- CASE for America launched a six-figure ad campaign urging senators to tighten stablecoin rules ahead of Feb. 2 White House talks.
- Ads argue stablecoins threaten community banks, while crypto leaders reject the claims as misleading and protectionist.
- The campaign lands as CLARITY Act talks stall and lawmakers face pressure to resolve stablecoin yield regulation.
A six-figure digital advertising campaign launched this week is pressuring U.S. senators to tighten stablecoin rules. Consumer watchdog CASE for America rolled out the ads days before a White House meeting on stablecoin policy. The campaign targets lawmakers as community banks and crypto firms prepare for talks on February 2, 2026, in Washington.
CASE Campaign Targets Senators Before Policy Talks
Notably, the campaign urges senators to support community banks and “close the stablecoin loophole.” According to journalist Eleanor Terret, the ads appeared three days before the Independent Community Bankers of America meets crypto leaders. That meeting is scheduled at the White House and focuses on stablecoin yield treatment.
CASE argues that existing rules favor large crypto firms over local lenders. The ads warn that stablecoins could weaken traditional banking channels. Moreover, they frame the issue as a risk to small banks that serve farmers and local businesses. This messaging appears as negotiations over stablecoin regulation remain unresolved.
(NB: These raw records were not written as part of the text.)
Relaxed structures from a DFT study of these cases:
- a 2-atom Pt cluster on bare GaN(10-10)
- a single Pt adatom on bare GaN(10-10)
- a 3-atom Pt cluster on bare GaN(10-10)
- a 4-atom Pt cluster on bare GaN(10-10)
- a 5-atom Pt cluster on bare GaN(10-10)
- a 6-atom Pt cluster on bare GaN(10-10)

They can include metastable forms and reference structures, such as a clean host or a free molecule. Learned potentials proposed many of the starting structures, and made any amorphous part.

A slab (Ga48N48Pt4, net moment 2 μB), relaxed in PBEsol with the first 48 atoms held:
100
Lattice="10.8451 0 0 -4.9375 9.0948 0 0 0 27.6" pbc="T T F"
N 8.517 0.959 2
N 0.464 2.475 2
N 3.256 3.991 2
N 6.048 5.507 2
N -2.005 7.022 2
N 0.787 8.538 2
Ga 1.319 0.9 2.248
Ga 4.111 2.416 2.248
Ga 6.903 3.932 2.248
Ga -1.15 5.448 2.248
Ga 1.642 6.964 2.248
Ga 4.434 8.479 2.248
Ga 6.825 0.746 2.797
Ga -1.228 2.262 2.797
Ga 1.564 3.778 2.797
Ga 4.356 5.293 2.797
Ga -3.697 6.809 2.797
Ga -0.904 8.325 2.797
N 3.105 0.939 2.882
N 5.898 2.455 2.882
N -2.156 3.97 2.882
N 0.637 5.486 2.882
N 3.429 7.002 2.882
N -4.624 8.518 2.882
N 7.118 0.207 4.729
N -0.935 1.723 4.729
N 1.857 3.238 4.729
N 4.649 4.754 4.729
N -3.404 6.27 4.729
N -0.612 7.786 4.729
Ga -0.011 0.02 4.779
Ga 2.781 1.536 4.779
Ga 5.573 3.052 4.779
Ga -2.48 4.567 4.779
Ga 0.312 6.083 4.779
Ga 3.105 7.599 4.779
N 1.699 0.199 5.649
Ga 8.215 1.514 5.622
N 4.491 1.715 5.649
Ga 0.162 3.03 5.622
N 7.284 3.231 5.649
Ga 2.955 4.546 5.622
N -0.77 4.747 5.649
Ga 5.747 6.062 5.622
N 2.023 6.263 5.649
Ga -2.306 7.578 5.622
N 4.815 7.778 5.649
Ga 0.486 9.093 5.622
Ga 1.387 0.762 7.503
N 8.527 0.966 7.499
Ga 4.184 2.28 7.502
N 0.454 2.467 7.456
Ga 6.986 3.785 7.515
N 3.256 3.993 7.462
Ga -1.076 5.301 7.514
N 6.055 5.507 7.476
Ga 1.724 6.823 7.512
N -2.002 7.021 7.489
Ga 4.505 8.336 7.526
N 0.795 8.538 7.488
Ga 1.521 3.821 8.33
Ga 4.333 5.329 8.343
Ga 6.825 0.761 8.373
N 3.106 0.936 8.402
Ga -1.219 2.309 8.409
N 5.879 2.458 8.417
N -2.173 4.002 8.419
N 0.615 5.538 8.411
Ga -3.706 6.829 8.367
Ga -0.903 8.332 8.364
N -4.628 8.54 8.424
N 3.399 7.032 8.452
N 1.85 3.207 10.089
Ga 2.761 1.541 10.244
N 4.718 4.742 10.179
N 7.118 0.176 10.306
N -0.9 1.728 10.274
Ga 5.649 3.057 10.303
N -3.368 6.246 10.279
N -0.593 7.778 10.305
Ga 5.844 9.092 10.318
Ga -2.407 4.511 10.37
Ga 0.337 5.985 10.356
Ga 3.108 7.527 10.414
Ga 8.175 1.662 10.906
Ga 2.993 4.48 10.949
Ga 5.675 6.202 10.892
Ga -2.374 7.696 10.949
Ga 5.348 0.154 10.959
N 1.661 0.217 11.181
N 4.464 1.785 11.216
N 7.294 3.229 11.168
N -0.739 4.702 11.174
N 2.026 6.184 11.224
N 4.813 7.773 11.18
Ga 0.245 3.102 11.258
Pt 1.358 1.491 12.8
Pt 3.541 2.789 12.822
Pt 1.965 4.974 13.003
Pt 1.803 3.138 14.663

A slab (Ga48N48Pt4), relaxed in rev-vdW-DF2 with the first 48 atoms held:
100
Lattice="10.8451 0 0 -4.9375 9.0948 0 0 0 27.6" pbc="T T F"
N 8.517 0.959 2
N 0.464 2.475 2
N 3.256 3.991 2
N 6.048 5.507 2
N -2.005 7.022 2
N 0.787 8.538 2
Ga 1.319 0.9 2.248
Ga 4.111 2.416 2.248
Ga 6.903 3.932 2.248
Ga -1.15 5.448 2.248
Ga 1.642 6.964 2.248
Ga 4.434 8.479 2.248
Ga 6.825 0.746 2.797
Ga -1.228 2.262 2.797
Ga 1.564 3.778 2.797
Ga 4.356 5.293 2.797
Ga -3.697 6.809 2.797
Ga -0.904 8.325 2.797
N 3.105 0.939 2.882
N 5.898 2.455 2.882
N -2.156 3.97 2.882
N 0.637 5.486 2.882
N 3.429 7.002 2.882
N -4.624 8.518 2.882
N 7.118 0.207 4.729
N -0.935 1.723 4.729
N 1.857 3.238 4.729
N 4.649 4.754 4.729
N -3.404 6.27 4.729
N -0.612 7.786 4.729
Ga -0.011 0.02 4.779
Ga 2.781 1.536 4.779
Ga 5.573 3.052 4.779
Ga -2.48 4.567 4.779
Ga 0.312 6.083 4.779
Ga 3.105 7.599 4.779
N 1.699 0.199 5.649
Ga 8.215 1.514 5.622
N 4.491 1.715 5.649
Ga 0.162 3.03 5.622
N 7.284 3.231 5.649
Ga 2.955 4.546 5.622
N -0.77 4.747 5.649
Ga 5.747 6.062 5.622
N 2.023 6.263 5.649
Ga -2.306 7.578 5.622
N 4.815 7.778 5.649
Ga 0.486 9.093 5.622
Ga 1.388 0.759 7.519
N 8.526 0.967 7.513
Ga 4.186 2.279 7.519
N 0.454 2.47 7.474
Ga 6.988 3.784 7.533
N 3.254 3.994 7.479
Ga -1.074 5.297 7.532
N 6.052 5.507 7.493
Ga 1.727 6.819 7.532
N -2.004 7.02 7.504
Ga 4.507 8.334 7.542
N 0.795 8.539 7.503
Ga 6.825 0.759 8.405
N 3.105 0.936 8.432
Ga -1.219 2.304 8.441
Ga 1.526 3.815 8.375
Ga 4.334 5.324 8.383
N 0.615 5.537 8.447
Ga -3.705 6.824 8.402
Ga -0.902 8.328 8.396
N 5.879 2.461 8.452
N -2.173 4.002 8.458
N 3.402 7.034 8.486
N -4.628 8.54 8.458
N 1.851 3.204 10.153
N 4.71 4.739 10.232
N 7.117 0.18 10.35
Ga 2.766 1.532 10.284
N -0.902 1.724 10.319
N -3.372 6.244 10.327
N -0.595 7.777 10.348
Ga 5.647 3.052 10.353
Ga -2.408 4.509 10.426
Ga 0.34 5.986 10.404
Ga 5.851 9.086 10.365
Ga 3.113 7.532 10.462
Ga 5.353 0.14 11.047
Ga 8.178 1.655 10.995
Ga 2.991 4.474 11.046
Ga 5.675 6.188 10.985
Ga -2.368 7.681 11.037
N 1.668 0.22 11.249
N 7.289 3.232 11.245
N -0.738 4.706 11.247
N 4.461 1.784 11.276
Ga 0.24 3.093 11.328
N 2.029 6.194 11.277
N 4.816 7.778 11.254
Pt 1.332 1.471 12.907
Pt 3.537 2.758 12.936
Pt 1.971 5.034 13.112
Pt 1.803 3.153 14.766

A slab (Ga48N48Pt5), relaxed in r2SCAN+rVV10 with the first 48 atoms held:
101
Lattice="10.8451 0 0 -4.9375 9.0948 0 0 0 27.6" pbc="T T F"
N 8.517 0.959 2
N 0.464 2.475 2
N 3.256 3.991 2
N 6.048 5.507 2
N -2.005 7.022 2
N 0.787 8.538 2
Ga 1.319 0.9 2.248
Ga 4.111 2.416 2.248
Ga 6.903 3.932 2.248
Ga -1.15 5.448 2.248
Ga 1.642 6.964 2.248
Ga 4.434 8.479 2.248
Ga 6.825 0.746 2.797
Ga -1.228 2.262 2.797
Ga 1.564 3.778 2.797
Ga 4.356 5.293 2.797
Ga -3.697 6.809 2.797
Ga -0.904 8.325 2.797
N 3.105 0.939 2.882
N 5.898 2.455 2.882
N -2.156 3.97 2.882
N 0.637 5.486 2.882
N 3.429 7.002 2.882
N -4.624 8.518 2.882
N 7.118 0.207 4.729
N -0.935 1.723 4.729
N 1.857 3.238 4.729
N 4.649 4.754 4.729
N -3.404 6.27 4.729
N -0.612 7.786 4.729
Ga -0.011 0.02 4.779
Ga 2.781 1.536 4.779
Ga 5.573 3.052 4.779
Ga -2.48 4.567 4.779
Ga 0.312 6.083 4.779
Ga 3.105 7.599 4.779
N 1.699 0.199 5.649
Ga 8.215 1.514 5.622
N 4.491 1.715 5.649
Ga 0.162 3.03 5.622
N 7.284 3.231 5.649
Ga 2.955 4.546 5.622
N -0.77 4.747 5.649
Ga 5.747 6.062 5.622
N 2.023 6.263 5.649
Ga -2.306 7.578 5.622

Industry Dispute Over Stablecoin Impact
However, crypto executives reject those claims. Coinbase CEO Brian Armstrong said concerns about community banks distract from broader issues. He described the argument as a “red herring” during public remarks. Armstrong questioned whether stablecoins truly threaten smaller lenders.
Still, the ads cite Treasury Department estimates. Those estimates suggest stablecoins could drain up to $6 trillion from the banking system. According to the campaign, that shift could harm community banks, farmers, and small businesses. As a result, the messaging portrays stablecoin growth as a direct challenge to Main Street lending.
White House Meeting and CLARITY Act Standoff
Meanwhile, the White House plans to host crypto firms, banks, and lobbying groups on February 2, 2026. Reuters first reported that the administration’s crypto council will lead the meeting. The talks will address stalled negotiations over the CLARITY Act.
Notably, the bill stalled after Brian Armstrong withdrew Coinbase’s support in mid-January. Hours later, Senate Banking Committee Chairman Tim Scott postponed the bill’s markup. Bloomberg also reported that a Coinbase representative will attend the meeting.
Patrick Witt, Executive Director of the President’s Crypto Council, has called for immediate passage of the bill. Besides, Bitwise CIO Matt Hougan warned that delays could force digital assets into a prolonged regulatory test period.